Save time and muscle with a power sander
Power sanders can quickly smooth unfinished surfaces in preparation for use in construction and home improvement projects. If you're an avid do-it-yourselfer or if you enjoy woodworking as a hobby, electric sanders are an indispensible part of your repertoire of power tools.
Types of Electric Sanders
There are many different specific types of power sanders, each of which is best applied to specific tasks. Here is an overview of your options:
- Belt sander. If you have very rough material and you want to remove stock from its surface quickly, a belt sander is the best tool for the job. Belt sanders can quickly clear stock away from materials with large surface areas. Should you need to make a tight squeeze, narrow belt sanders are specially designed to work in tight corners.
- Disc sander. A disc sander's primary function is as a grinder or a machine for prepping metal, but if you swap out the wheel or disc for the appropriate substitute, you can also use these sanders to treat plastic, wood or concrete.
- Palm sander. A palm sander is used for fine details and as a finishing tool, though you should take care to use it exactly as intended as it can leave scratches due to the back-and-forth sanding action it employs. An orbital palm sander can be used to reduce these marks because it uses a slightly varied mechanism of action.
- Detail sander. Like palm sanders, detail sanders are used at the finishing stage. However, they are more versatile, as you can swap out their attachments to complete a wide variety of jobs. They also excel in tight corners and tricky spots.

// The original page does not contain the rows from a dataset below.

DFT results

monoclinic Ti8GaSi2 [C2/m, no. 12] was studied in DFT-r2SCAN, where its electrons per atom (filled shells, Ti 3d) equals 3.0, its band centre from the Fermi level (filled shells, Ti 3d) equals -1.41 eV, its electrons per atom (filled shells, Ga 4s) equals 1.2, its band centre from the Fermi level (filled shells, Ga 4s) equals -6.84 eV, its electrons per atom (filled shells, Ga 4p) equals 2.8 and its band centre from the Fermi level (filled shells, Ga 4p) equals -2.38 eV.
Within DFT-r2SCAN, rhombohedral Sr3CaAu6Sn4 [R-3m, no. 166] is found to have a plasma frequency of 3.34 eV, a rms Fermi velocity of 5.36 ×10⁵ m/s, a resistivity times mean free path of 25.7 ×10⁻¹⁶ Ω m², a lowest plasma frequency of 2.52 eV, a highest plasma frequency of 3.68 eV and a resistivity times mean free path along best axis of 21.4 ×10⁻¹⁶ Ω m².
Within DFT-r2SCAN, hexagonal LaCuZn4 [P-6m2, no. 187] is found to have an energy of formation of -0.33 eV/atom.
Within r2SCAN+rVV10, triclinic C32H30Si2 [P-1, no. 2] is found to have a shear modulus of 4.1 GPa, a Young's modulus of 10.6 GPa, a Poisson ratio of 0.30, a density of 1.26 g/cm³, a hydrostatic bulk modulus of 8.8 GPa and a universal anisotropy index of 5.9.
Within DFT-r2SCAN, tetragonal Sc5GaSb2 [I4/mcm, no. 140] is found to have an electrons per atom (filled shells, Sb 5s) of 1.5, a band centre from the Fermi level (filled shells, Sb 5s) of -10.19 eV, an electrons per atom (filled shells, Sb 5p) of 4.0 and a band centre from the Fermi level (filled shells, Sb 5p) of -3.44 eV.
Within r2SCAN shifted to the HSE06 gap, Bi2(SeO3)3 [P21/c] is found to have a refractive index at long wavelengths of 2.04, an electronic permittivity of 4.18, a refractive index at 589 nm of 2.10, a birefringence at long wavelengths of 0.027, a birefringence at 589 nm of 0.031 and a Abbe number of 27.
Within DFT-r2SCAN, cubic Na4Ag3BaF12 [Im-3, no. 204] is found to have an electrons per atom (filled shells, Ag 4d) of 9.3, a band centre from the valence band top (filled shells, Ag 4d) of -2.53 eV, an electrons per atom (filled shells, Ba 5p) of 5.9, a band centre from the valence band top (filled shells, Ba 5p) of -10.21 eV, an electrons per atom (filled shells, F 2p) of 5.7 and a band centre from the valence band top (filled shells, F 2p) of -2.74 eV.
Within r2SCAN shifted to the HSE06 gap, YBS3O12 [C2/c] is found to have an onset of direct absorption at 1 per μm of 7.64 eV, a calculated onset above band gap of 0.07 eV, an onset of direct absorption at 10 per μm of 8.03 eV, a direct absorption at 589 nm of 0.00 per μm and an efficiency of an ideal solar cell 0.5 μm thick by direct absorption of 0.0 %.
monoclinic Sc3SbPO [P21/m, no. 11] was studied in DFT-r2SCAN, where its mean Bader basin volume (Sc) equals 11.9 Å³, its mean Bader basin volume (Sb) equals 43.6 Å³, its mean Bader basin volume (P) equals 32.2 Å³ and its mean Bader basin volume (O) equals 12.5 Å³.
Within DFT-r2SCAN, orthorhombic BaIrZn3 [Imma, no. 74] is found to have a wavelength (dip in reflectance) of 410 nm and a reflectance (dip in reflectance) of 30 %.
Within DFT-HSE06, Tl4TiSe4 [P21/c] is found to have a calculated band gap of 2.63 eV.
Within DFT-r2SCAN, hexagonal Y3Pd2CuAl3 [P-62m, no. 189] is found to have a volume of 19.5 Å³/atom.
triclinic RhGeF6 [P-1, no. 2] was studied in DFT-r2SCAN, where its elastic constant (C45) equals 1.9 GPa, its elastic constant (C46) equals 13.6 GPa and its elastic constant (C56) equals 25.4 GPa.
Cs2CrPu2S6 [C2/m] was studied in r2SCAN+rVV10, where its net moment equals 1.09 μB/atom.
monoclinic LiFeP2O7 [C2, no. 5] was studied in r2SCAN+U, where its net moment equals 0.00 μB/atom.
Y3Mg3PtAl2 [P-62m] was studied in DFT-r2SCAN, where its absorption of a small sphere in water (400 to 700 nm) equals 24 μm²/μm³ and its absorption of a small sphere in water (700 to 1350 nm) equals 5.5 μm²/μm³.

Also, you can get electric sanders that excel at smoothing and prepping specific materials. For example, a hardwood floor sander is a must-have if you're installing new hardwood flooring, and a drywall sander will make the task of building new walls go much faster.
Power Sander Safety
It's important to follow universal safety guidelines, no matter what type of power sander you're using. First, always wear ear protection and eye protection. It's also a good idea to put on a dust mask to avoid inhaling the debris and residue which will come off the material you're sanding.
Never apply extra pressure on a sander, or try to force it. If you're unable to reach a certain part of the material you're working on, you need a different tool. You can ruin your material or damage your sander by pressuring or forcing it.